Headscarves in Danish workplaces
Since the mid 1990s, the right of Muslim women to wear headscarves at work has been a source of constant debate among politicians, the public and in the media. To begin with, the debate primarily concerned the extent to which checkout assistants and others in the retail sector should be able to wear headscarves when at work. More recently, the debate has extended to focus on public-sector employees, politicians and members of Denmark’s home guard.
Legal victory for women with headscarves
The right to wear headscarves in the workplace has also come under focus on the legal front. Back in 2000, a trainee was turned away from the Danish department store Magasin for turning up to work wearing a headscarf. The store claimed that the headscarf did not comply with their rules governing employee clothing. The case was instantly taken up in the courts and the crown court ruled that Magasin’s reason had no legal foundation and therefore constituted indirect discrimination. The girl received compensation. Prior to this landmark ruling, many headscarf bans had existed throughout areas of the retail sector. The crown-court decision resulted in many companies having to change their employee clothing policies. Following the ruling, employees now had the right to wear a headscarf at work.

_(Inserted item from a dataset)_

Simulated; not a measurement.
{"formula": "Y2Pt3AgAl4", "space_group": "P-4m2", "property": "Bader charges", "method": {"name": "r²SCAN, with Bader's analysis of the density", "program": "our DFT code", "known_error": "In our tests on over 100 crystals, our DFT code's and VASP's mean charges of an element differed by 0.01 e in the median, and by about 0.3 e at most, in perchlorates, where our DFT code's match a calculation with all the electrons."}, "notes": ["Sites are numbered by element in the order of the structure's list, and are given only where an element's atoms differ by 0.05 e or more.", "A Bader charge is not an oxidation state: in a salt it's usually smaller, and in an alloy it also counts how the atoms share the space.", "Our own script averages the atoms' charges, and gives any maximum of the density on a bond between two like atoms of a non-metal or metalloid to those atoms.", "Electrons between the atoms, as in an electride, count as an atom's unless the density has a maximum there.", "The values leave out spin–orbit coupling."], "values": {"mean_charges_e": {"Y": 1.8, "Pt": -3.18, "Ag": -1.1, "Al": 1.76}, "charges_of_unlike_sites_e": {"Pt1": -2.39, "Pt2": -3.57, "Al1": 1.85, "Al2": 1.84, "Al3": 1.67}, "mean_basin_volumes_Å3": {"Y": 15.9, "Pt": 33.7, "Ag": 22.9, "Al": 7.6}}, "structure": {"cell": {"a": 4.223, "c": 10.447}, "sites": [["Y", "2g", 0, 0.5, 0.2574], ["Pt", "1a", 0, 0, 0], ["Pt", "2g", 0, 0.5, 0.6329], ["Ag", "1b", 0.5, 0.5, 0], ["Al", "1c", 0.5, 0.5, 0.5], ["Al", "1d", 0, 0, 0.5], ["Al", "2g", 0, 0.5, 0.8652]], "relaxed_in": "r²SCAN", "starting_structure": "a calculated one from the Alexandria database"}, "ground_state": {"method": "r²SCAN", "program": "our DFT code", "energy_above_hull_meV_per_atom": 45, "magnetic_order": "none"}, "run_times": {"this_property": ["Our DFT code, r²SCAN single point with Bader charges (10 atoms, 486 k-points): 40 s on 4 vCPUs (Intel Xeon)."]}}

Supermarket chain Føtex found another way out
Another retail corporation, Dansk Supermarked, which owns nationwide supermarket chains Føtex and Netto, went the opposite way. Following the Magasin ruling, they introduced employee-clothing regulations that banned the wearing of any form of head garment, unless this was a specially required part of the uniform. The same rules banned visible piercings and unnaturally coloured hair. When a Føtex employee in 2001 announced that in the future she intended to turn up for work wearing a headscarf, she was fired. The supermarket chain backed up their decision by saying that the headscarf contravened the company regulations for employee clothing. The case ended up in the high court, which, in 2005, ruled in favour of Føtex. The reason given for the ruling was that the girl was aware of company policy regarding clothing and had signed a document saying that she would adhere to these rules. The high court also pointed out that Føtex was fully entitled to set requirements for employee clothing as long as these applied to all employees ion the same position.

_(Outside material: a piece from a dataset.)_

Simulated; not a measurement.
{"formula": "Cs3NaW2O8", "space_group": "P-3m1", "property": "orbital make-up of the electronic states", "method": {"name": "r²SCAN, with Löwdin's projections of the states", "program": "our DFT code", "known_error": "In our tests on 61 crystals, our DFT code and VASP agreed within 0.05 eV on a centre and 1 point on a share nine times in ten, but another choice of orbitals often changes a share by 10 to 60% of itself, and typically moves a centre by 0.1 eV, or by 0.3 for an early metal's d and 0.7 for a metal's p."}, "notes": ["Our DFT code projects the states on free atoms' orbitals, made orthogonal by Löwdin's method, and our own script averages over energy, so counts and shares are approximate.", "A shell's centre is the mean energy of the middle 80% of its filled states, over all its element's atoms, and its marks are the means around their 10% and 90% points. Its count includes its share of the bonds, so a formally empty shell has one too.", "What a shell has below the lowest energy that is counted, as in the 2s bands of N, O and F, is left out, so its count can be short.", "Energies are from the valence-band top, and states are counted down to −12 eV, or −17 for Cs 5p. A shell may have gaps between its marks, so its centre is a mean and needn't be a level. Weight in a distant band can pull a mark far out, and the centre too.", "The shares of the highest filled and the lowest empty state are means over any states that are degenerate with them. Those within 0.3 eV can differ, since a flatter band nearby can outweigh that state.", "The rest of the states lies in shells that aren't named, such as most elements' outer s, or in no orbital, as between the atoms. At the lowest empty state it is so large that the named shells are a poor description. Most metals' empty p shells aren't projected on, so their neighbours' counts and shares take in part of that weight.", "The empty d shell of Cs isn't projected on, so the other atoms' shares take in part of that weight.", "These states are calculated without spin–orbit coupling, which would split Cs 5p and W 5d.", "The remaining notes are on the crystal's structure and ground state.", "In a wide-gap oxide of Ti, V, Nb, Ta, Mo or W, the gap in r²SCAN is typically 0 to 15% below the measured edge of absorption, by our tests."], "structure": {"cell": {"a": 6.361, "c": 8.253}, "sites": [["Cs", "1a", 0, 0, 0], ["Cs", "2d", "1/3", "2/3", 0.3302], ["Na", "1b", 0, 0, 0.5], ["W", "2d", "1/3", "2/3", 0.7648], ["O", "2d", "1/3", "2/3", 0.9791], ["O", "6i", 0.1812, 0.8188, 0.6892]], "relaxed_in": "r²SCAN", "starting_structure": "a calculated one from the Alexandria database"}, "values": {"filled_shells": {"Cs 5p": {"electrons_per_atom": 5.9, "centre_eV": -5.77, "lower_mark_eV": -6.0, "upper_mark_eV": -4.7}, "W 5d": {"electrons_per_atom": 3.2, "centre_eV": -2.83, "lower_mark_eV": -3.6, "upper_mark_eV": -2.6}, "O 2p": {"electrons_per_atom": 4.9, "centre_eV": -1.34, "lower_mark_eV": -3.0, "upper_mark_eV": -0.2}}, "shares_within_0.3_eV_of_the_valence_band_top_percent": {"O 2p": 98, "the rest": 2}, "shares_within_0.3_eV_of_the_conduction_band_bottom_percent": {"W 5d": 54, "O 2p": 33, "the rest": 13}, "shares_of_the_highest_filled_state_percent": {"O 2p": 97, "the rest": 3}, "shares_of_the_lowest_empty_state_percent": {"O 2p": 1, "the rest": 99}}, "ground_state": {"method": "r²SCAN", "program": "our DFT code", "energy_above_hull_meV_per_atom": 7, "magnetic_order": "none"}, "notes_on_the_results": {"notes": ["The highest energy at which Cs 5p holds most of the states is −5.47 eV, and the next band begins 2.25 eV above that."]}, "run_times": {"this_property": ["Our DFT code, r²SCAN single point with density of states (14 atoms, 75 k-points, 700-point k-mesh for the density of states): 18 s on 16 vCPUs (Intel Xeon)."]}}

In the spring of 2009, the Danish parliament, Folketinget, passed for the first time a law concerning religious symbols. This law forbids the use of political and religious symbols, including headscarves, in the Danish courts. This ban affects only judges. Lay magistrates (Justices of the Peace), witnesses and others may continue to wear religious symbols in the courts. This law was passed even though the courts themselves were against it.
The difficulty in proving discrimination
There are at present no large-scale studies of how Muslim women who wear headscarves experience the Danish labour market. In a study conducted by Denmark’s Research Centre for Integration, VIFIN, a number of women said that they had been discriminated against because of their headscarf. The study did however indicate that a number of these women expected to be discriminated against in advance and therefore did not apply for certain types of jobs.
Even though two new pan-European studies from the Open Society Institute and EU-MIDIS indicate that many ethnic minorities experience discrimination in the labour market, discrimination based purely on the wearing of a headscarf is extremely difficult to prove. A rejection following a job interview could be attributed to more general ethnic discrimination rather that the headscarf specifically, even though this may seem to be the case to the job applicant.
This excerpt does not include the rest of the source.